Reputation: 1581
I am 100% new to Perl but do have some PHP knowledge. I'm trying to create a quick script that will take the @url vars and save it to a .txt file. The problem that I'm having is that it's saving the url again everytime it runs through the loop which is super annoying. So when the loop runs, it'll look like this.
url1.com
url1.com url2.com
url1.com url2.com url3.com
What I would like it to look like is just a plain and simple:
url1.com
url2.com
url3.com
Here is my code. If anyone can help, I would appreciate it SO SO much!
#!/usr/bin/perl
use strict;
use warnings;
my $file = "data.rdf.u8";
my @urls;
open(my $fh, "<", $file) or die "Unable to open $file\n";
while (my $line = <$fh>) {
if ($line =~ m/<(?:ExternalPage about|link r:resource)="([^\"]+)"\/?>/) {
push @urls, $1;
}
open (FH, ">>my_urls.txt") or die "$!";
print FH "@urls ";
close(FH);
}
close $fh;
Upvotes: 3
Views: 234
Reputation: 106483
Shouldn't this part:
open (FH, ">>my_urls.txt") or die "$!";
print FH "@urls ";
close(FH);
...be placed outside of while
loop? It makes no sense within while
, as @urls
are apparently incomplete there.
And two regex-related sidenotes: first, with m
operator you may choose another set of delimiters so you don't have to escape /
sign; second, it's not necessary to escape "
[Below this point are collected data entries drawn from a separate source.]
Simulation summary

zinc blende Si0.5Ge0.5 | GFN1-xTB (tight binding) | mean atomic volume: 23.1 Å3/atom
NbAs in Fm-3m | r²SCAN+rVV10 | mean atomic volume: 18.1 Å3/atom; vs experimental value: NbAs (I41md): volume = 17.39 Å³/atom (diffraction)
In2Ga2SbAs3 in Pm | PET-OMat-S (machine-learned potential) | Debye temperature from elastic constants: 248.7 K
Cd6S3SeTe2 in P3m1, -0.75% uniaxial strain along [11-20] | Stillinger-Weber (force field) | mean atomic volume: 28.0 Å3/atom
CaMg2As2 in P-3m1, -0.8% biaxial strain in the (0001) plane | DFT (PBE) | mean atomic volume: 23.5 Å3/atom; vs experimental value: unstrained CaMg2As2 (P-3m1): volume = 23.26 Å³/atom (diffraction)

sign within character class definition. In fact, it's not required to escape it in regex at all - unless you choose this character as a delimiter. )
So your regex may look like this:
$line =~ m#<(?:ExternalPage about|link r:resource)="([^"]+)"/?>#
Upvotes: 4
Reputation: 26871
do you need the @urls
array elsewhere? because else, you could simply:
#!/usr/bin/perl
use strict;
use warnings;
my $file = "data.rdf.u8";
my @urls;
open(my $fh, "<", $file) or die "Unable to open $file\n";
open (FH, ">>my_urls.txt") or die "$!";
while (my $line = <$fh>) {
if ($line =~ m/<(?:ExternalPage about|link r:resource)="([^\"]+)"\/?>/) {
print FH $1;
}
}
close(FH);
close $fh;
Upvotes: 2
Reputation: 823
Your print is inside your while loop. It sounds like you want to move your print outside of the loop.
Or if you want to print each url as you go through each line, move the declaration of "my @urls" down into the loop, then it will get reset each line
Upvotes: 8